Whenever a line in the entries includes the word "along", copy that line out.

─── Record extracts ───

formula  space group  case  theory  remark  magnetization M [μB per atom]
ZrCo5  #191  -  r2SCAN meta-GGA  -  1.23
CeBiTe  #129  using the LaBiTe cell parameters  DFT-LDA  -  0.27
Gd2CoAl4Si2  #139  [110]–[001] shear strain: +3%  r2SCAN meta-GGA  -  1.61
U2Pd2Sn  #127  -  HSE12  -  0.91
ScMnGe  #139  -  HSE06 hybrid DFT  -  1.56
VPd3  #194  +1.5% (0001) biaxial strain  MVS  -  0.37
FePt3Ni8  #10  -  r2SCAN meta-GGA  -  0.87
La2MnIr4As3  P-4m2  -  GGA-PBEsol  not the ground state  0.21
Co3Al2  #166  +0.8% strain applied along the [0001] axis  GGA-PBEsol  -  0.51
MnFePt3Ni3  C2/m  -  r2SCAN-L  -  1.23
Ni3Au4  #139  ferromagnetic (100) planes stacked antiferromagnetically  GGA-PBEsol  -  0.00
FeCo3  #123  -  HISS  not the ground state  1.23
Ir3Fe  #63  (001) plane strained biaxially by +2%, remaining dimensions unchanged  N12  -  0.00
Eu3Mg4Y  P4/mmm  -  WC  -  2.70
Cr5NiTe8  #10  -  MS-PBEl  -  1.10
Mn3FeIr12  #229  -  r2SCAN meta-GGA  -  0.64
Zr6IrCo  #139  -  GGA-PBEsol  -  0.12
Mn2FeCoC4  #82  -2.4% strain applied along the [001] axis  HSE06 hybrid DFT  -  0.67
antiperovskite tetracobalt nitride  -  +1.5% (001) biaxial strain  r2SCAN meta-GGA  -  1.36
SrCuMnGe2  C2  -  r2SCAN meta-GGA  not the ground state  0.80
Co3Cu  #59  -  GGA-PBEsol  -  1.25
Zr2VS4Te2  Cm  +1.5% shear strain between [010] and [001]  HSE06+D3(BJ)  -  0.20
Mn2Cl2BrI  #8  uud spin arrangement  GGA-PBEsol  -  0.56
potassium hypomanganate  #121  -  HSE06 hybrid DFT  -  0.25
MoZrTi2O8  P422  at 1.5 GPa  rMS-RPBEl  -  0.17
CoSn  #221  using the CoAl cell parameters  LDA+SOC  doubtful  0.00
CuCo2Sn2  #51  +0.8% (100) biaxial strain  GGA-PBEsol  -  0.11
VSn2PtSe8  #156  +1.6% [0001] uniaxial strain, lateral dimensions fixed  HSE06 hybrid DFT  -  0.09
D019 Fe3Ga  -  uud spin arrangement  GGA-PBEsol  -  0.26
CsAuMnTe2  #67  uud spin arrangement  LDA+U  -  0.33
Na2OsCl6  R-3  -1% biaxial strain in the (0001) plane  HSE12s  -  0.22
Ni2Cu  #71  -  r2SCAN meta-GGA  -  0.41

First-principles data

When the reaction NH* → H* + N* on Mo(110) is calculated with rev-vdW-DF2, the nitrogen-hydrogen distance in the activated complex (bond being broken) is 1.30 Å, the magnitude of the TS imaginary frequency with the slab atoms held fixed is 1258 1/cm, the net Bader charge on the adsorbate in the activated complex is -1.14 e and the zero-point energy contribution to the forward activation barrier is -0.19 eV. We ran rev-vdW-DF2 on the elementary step (CH3)3CNH2* → (CH3)3CNH* + H* on the N-terminated (10-11) surface of ε-phase TaN and found that its nitrogen-hydrogen distance in the activated complex (bond being broken) is 1.35 Å, its magnitude of the TS imaginary frequency with the slab atoms held fixed is 1357 1/cm, its net Bader charge on the adsorbate in the activated complex is -0.33 e and its zero-point energy contribution to the forward activation barrier is -0.19 eV. We ran rev-vdW-DF2 on the surface reaction NH3(ads) + I(ads) → NH2(ads) + HI(ads) on N/Ti-terminated TiN(100) and found that its nitrogen-hydrogen distance in the activated complex (bond being broken) is 2.90 Å, its d_TS(H-I), forming bond is 1.64 Å, its magnitude of the TS imaginary frequency with the slab atoms held fixed is 173 1/cm, its net Bader charge on the adsorbate in the activated complex is -0.55 e and its zero-point energy contribution to the forward activation barrier is -0.22 eV.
trigonal RbAg2FeV2O8 (P-3) by vdW-DF2 (remark: not the ground state) => largest local magnetic moment (spin contribution) 3.900 μ_B; vs measured: ordered moment = 3.3 μB (for Fe, 1.5 K, neutron powder diffraction)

{"formula": "rhombohedral YAg3Te3", "sg": "R3m, no. 160", "xc": "G0W0@r²SCAN (with r²SCAN's spin-orbit coupling added)", "computed spin-orbit-corrected G0W0 minimum direct gap [eV]": 0.83, "computed G₀W₀+SOC gap difference E_g(direct) − E_g(fundamental) [eV]": 0.05}
{"formula": "hexagonal YNb3O6", "sg": "P6322, no. 182", "xc": "G0W0@r²SCAN (with r²SCAN's spin-orbit coupling added)", "computed spin-orbit-corrected G0W0 minimum direct gap [eV]": 2.19, "computed G₀W₀+SOC gap difference E_g(direct) − E_g(fundamental) [eV]": 0.02}
{"formula": "ThZr3O8", "sg": "P-42m", "xc": "G0W0@r²SCAN (with r²SCAN's spin-orbit coupling added)", "computed spin-orbit-corrected G0W0 minimum direct gap [eV]": 5.52, "computed G₀W₀+SOC gap difference E_g(direct) − E_g(fundamental) [eV]": 0.08}
{"formula": "triclinic SiB8O8F12", "sg": "P1, no. 1", "xc": "G0W0@r²SCAN", "computed spin-orbit-corrected G0W0 minimum direct gap [eV]": 13.26, "computed G₀W₀+SOC gap difference E_g(direct) − E_g(fundamental) [eV]": 0.00}
{"formula": "trigonal AgScS2", "sg": "P-3m1, no. 164", "xc": "G0W0@r²SCAN (with r²SCAN's spin-orbit coupling added)", "computed spin-orbit-corrected G0W0 minimum direct gap [eV]": 2.37, "computed G₀W₀+SOC gap difference E_g(direct) − E_g(fundamental) [eV]": 0.32}
{"formula": "rhombohedral MgBe5N4", "sg": "R3m, no. 160", "xc": "G0W0@r²SCAN", "computed spin-orbit-corrected G0W0 minimum direct gap [eV]": 5.74, "computed G₀W₀+SOC gap difference E_g(direct) − E_g(fundamental) [eV]": 1.36}
{"formula": "Cs2SnBrCl5", "sg": "I4mm", "xc": "G0W0@r²SCAN (with r²SCAN's spin-orbit coupling added)", "computed spin-orbit-corrected G0W0 minimum direct gap [eV]": 4.97, "computed G₀W₀+SOC gap difference E_g(direct) − E_g(fundamental) [eV]": 0.00}
{"formula": "trigonal K4BC7SCl", "sg": "P3m1, no. 156", "xc": "G0W0@r²SCAN", "computed spin-orbit-corrected G0W0 minimum direct gap [eV]": 1.06, "computed G₀W₀+SOC gap difference E_g(direct) − E_g(fundamental) [eV]": 0.58}
{"formula": "Na4HgP2", "sg": "R-3m", "xc": "G0W0@r²SCAN (with r²SCAN's spin-orbit coupling added)", "computed spin-orbit-corrected G0W0 minimum direct gap [eV]": 2.46, "computed G₀W₀+SOC gap difference E_g(direct) − E_g(fundamental) [eV]": 0.43}
{"formula": "monoclinic Li5SbO5", "sg": "C2/m, no. 12", "xc": "G0W0@r²SCAN (with r²SCAN's spin-orbit coupling added)", "computed spin-orbit-corrected G0W0 minimum direct gap [eV]": 6.09, "computed G₀W₀+SOC gap difference E_g(direct) − E_g(fundamental) [eV]": 0.37}
{"formula": "monoclinic K3Bi2V3O12", "sg": "C2/c, no. 15", "xc": "G0W0@r²SCAN (with r²SCAN's spin-orbit coupling added)", "computed spin-orbit-corrected G0W0 minimum direct gap [eV]": 4.67, "computed G₀W₀+SOC gap difference E_g(direct) − E_g(fundamental) [eV]": 0.01}
{"formula": "PON", "sg": "R32", "xc": "G0W0@r²SCAN", "computed spin-orbit-corrected G0W0 minimum direct gap [eV]": 8.60, "computed G₀W₀+SOC gap difference E_g(direct) − E_g(fundamental) [eV]": 0.16}
{"formula": "M'-YTaO4", "sg": "P2/c", "xc": "G0W0@r²SCAN (with r²SCAN's spin-orbit coupling added)", "computed spin-orbit-corrected G0W0 minimum direct gap [eV]": 6.71, "computed G₀W₀+SOC gap difference E_g(direct) − E_g(fundamental) [eV]": 0.44}
{"formula": "tetragonal BaRe2O8", "sg": "I-4, no. 82", "xc": "G0W0@r²SCAN (with r²SCAN's spin-orbit coupling added)", "computed spin-orbit-corrected G0W0 minimum direct gap [eV]": 7.01, "computed G₀W₀+SOC gap difference E_g(direct) − E_g(fundamental) [eV]": 0.03}
{"formula": "orthorhombic ZnBeTe2", "sg": "Pna21, no. 33", "xc": "G0W0@r²SCAN (with r²SCAN's spin-orbit coupling added)", "computed spin-orbit-corrected G0W0 minimum direct gap [eV]": 2.92, "computed G₀W₀+SOC gap difference E_g(direct) − E_g(fundamental) [eV]": 0.00}
{"formula": "trigonal ZnGaON", "sg": "P3m1, no. 156", "xc": "G0W0@r²SCAN (with r²SCAN's spin-orbit coupling added)", "computed spin-orbit-corrected G0W0 minimum direct gap [eV]": 3.08, "computed G₀W₀+SOC gap difference E_g(direct) − E_g(fundamental) [eV]": 0.00}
First-principles data

At the r2SCAN level, orthorhombic Ba<sub>2</sub>Si [Pnma] (at T = 300 K) shows a lattice thermal conductivity along the a axis within a single 100 nm grain of 0.80 W/(m·K), a κ<sub>L</sub> along b in a single 100 nm grain of 0.88 W/(m·K) and an intragranular κ<sub>lat</sub> along the c axis (grain size 100 nm) of 0.82 W/(m·K).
formula & symmetry & method & remark & energy of mixing from Rb2SnCl6 and Rb2SnBr6 in the Fm-3m structure [meV/atom] \\
\hline
SnRb$_2$Br$_3$Cl$_3$ & Fmm2 & PET-OMat-S (machine-learned potential) & doubtful: the cell and its end members may not have kept one structure & 3.532 \\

───

*Result of this exercise:*
Co3Al2  #166  +0.8% strain applied along the [0001] axis  GGA-PBEsol  -  0.51
Mn2FeCoC4  #82  -2.4% strain applied along the [001] axis  HSE06 hybrid DFT  -  0.67
At the r2SCAN level, orthorhombic Ba<sub>2</sub>Si [Pnma] (at T = 300 K) shows a lattice thermal conductivity along the a axis within a single 100 nm grain of 0.80 W/(m·K), a κ<sub>L</sub> along b in a single 100 nm grain of 0.88 W/(m·K) and an intragranular κ<sub>lat</sub> along the c axis (grain size 100 nm) of 0.82 W/(m·K).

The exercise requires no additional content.